Space News: Jeff Bezos’ Blue Origin Landed Rocket Booster and Crew Capsule, Jupiter’s New Moons + 2 More Hot News of the Week
While Elon Musk keeps promising and doing nothing in the result, Jeff Bezos makes us one step closer to space. Nexter.org prepared a new dose of space news and latest discoveries for you.
12 previously undiscovered Jupiter moons
The International Astronomical Union has discovered 12 more moons orbiting Jupiter, bringing the total to 79. Jupiter’s new moons, which were identified by a team of astronomers at the Carnegie Institution for Science in Washington DC.
“Jupiter just happened to be in the sky near the search fields where we were looking for extremely distant Solar System objects, so we were serendipitously able to look for new moons around Jupiter while at the same time looking for planets at the fringes of our Solar System,” Scott Sheppard, who led the team, said.
One of the moons may destroy the others by the collision, “This is an unstable situation,” Sheppard said. “Head-on collisions would quickly break apart and grind the objects down to dust.”
Jeff Bezos’ Blue Origin success
Rocket company Blue Origin led by Jeff Bezos launched a reusable rocket into space and successfully landed the rocket booster and the crew capsule. Blue Origin conducted this experiment to make sure that nothing will happen to the real people in the crew capsule.
You can watch the footage of the entire launch, beginning with the rocket take off and with the capsule returning to the desert, above.
Source: Blue Origin
The capsule parachuted down after reaching 7,000 feet of altitude. It got back to the ground at 16 mph without any problems, which is a great success both for Blue Origin and all space scientists.
Neptune sharp and blue
Source: ESO/P. WEILBACHER (AIP)
European Southern Observatory’s Very Large Telescope (VLT) based in Chile used a laser tomography to capture the images of Neptune. The telescope’s Multi Unit Spectroscopic Explorer (MUSE) instrument works with the GALACSI adaptive optics module in order to correct the image and get amazing, clear, sharp pics in a result.

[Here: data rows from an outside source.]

| compound | theory | remark | result |
|---|---|---|---|
| junction between In0.25Al0.75As0.4375Sb0.5625 and AlP, pseudomorphic on GaAs(001) | ML-HSE06 with spin–orbit coupling | this method failed a lab check | valence band offset ΔEv (positive if lower in AlP) 1.41 eV |
| junction between In0.125Al0.5Ga0.375P and In0.3125Al0.5Ga0.1875P, pseudomorphic on GaAs(001) | ML-HSE06 with spin–orbit coupling | this method failed a lab check | valence band offset ΔEv (positive if lower in In0.3125Al0.5Ga0.1875P) 0.08 eV |
| junction between ZnSe0.8125S0.1875 and Al0.875In0.125P, pseudomorphic on GaAs(001) | ML-HSE06 with spin–orbit coupling | this method failed a lab check | valence band offset ΔEv (positive if lower in In0.125Al0.875P) -0.18 eV |
| junction between GaSb and Hg0.3125Mg0.6875Se0.1875Te0.8125, pseudomorphic on AlSb(110) | ML-HSE06 with spin–orbit coupling | this method failed a lab check | valence band offset ΔEv (positive if lower in Hg0.3125Mg0.6875Se0.1875Te0.8125) 0.99 eV |
| In0.125Al0.0625Ga0.8125As/In0.1875Al0.8125As0.875P0.125 on GaAs(001) | ML-HSE06 with spin–orbit coupling | this method failed a lab check | valence band offset ΔEv (positive if lower in In0.1875Al0.8125As0.875P0.125) 0.47 eV |
| junction between Hg0.125Cd0.875S0.6875Se0.25Te0.0625 and GaAs, pseudomorphic on In0.625Al0.375As(001) | ML-HSE06 with spin–orbit coupling | this method failed a lab check | valence band offset ΔEv (positive if lower in GaAs) -1.02 eV |
| junction between In0.375Ga0.625As0.9375Sb0.0625 and Ga0.4375In0.5625As, pseudomorphic on In0.875Al0.125As(001) | ML-HSE06 with spin–orbit coupling | this method failed a lab check | valence band offset ΔEv (positive if lower in In0.5625Ga0.4375As) 0.12 eV |
| In0.125Al0.875As/Al0.5Ga0.5N on AlN(0001) | ML-HSE06 with spin–orbit coupling | this method failed a lab check | valence band offset ΔEv (positive if lower in Al0.5Ga0.5N) 1.13 eV |
| junction between In0.1875Al0.125Ga0.6875As0.375P0.625 and GaP0.5As0.5, pseudomorphic on GaAs(001) | ML-HSE06 with spin–orbit coupling | this method failed a lab check | valence band offset ΔEv (positive if lower in GaAs0.5P0.5) -0.16 eV |
| junction between Ga0.9375In0.0625As and MgS, pseudomorphic on AlP(110) | ML-HSE06 with spin–orbit coupling | this method failed a lab check | valence band offset ΔEv (positive if lower in MgS) 2.54 eV |
| junction between In0.625Ga0.375As0.6875P0.3125 and InSb, pseudomorphic on GaSb(001) | ML-HSE06 with spin–orbit coupling | this method failed a lab check | valence band offset ΔEv (positive if lower in InSb) -0.80 eV |
| junction between Ga0.625In0.375As and AlSb0.125As0.875, pseudomorphic on GaAs(001) | ML-HSE06 with spin–orbit coupling | this method failed a lab check | valence band offset ΔEv (positive if lower in AlAs0.875Sb0.125) 0.42 eV |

For instance, you can see below what Neptune looks like through the telescope with and without adaptive optics.
Source: ESO/P. WEILBACHER (AIP)
ESO says these images are sharper than those taken of Neptune with the Hubble Space Telescope.
Close-ups of Saturn’s Titan
Six infrared images of Titan, Saturn’s moon, have been captured by Cassini, which, after 13 years of exploration (launched on October 15, 1997), sadly burned up in Saturn’s atmosphere in 2017.
“With the seams now gone, this new collection of images is by far the best representation of how the globe of Titan might appear to the casual observer if it weren’t for the moon’s hazy atmosphere, and it likely will not be superseded for some time to come,” says NASA.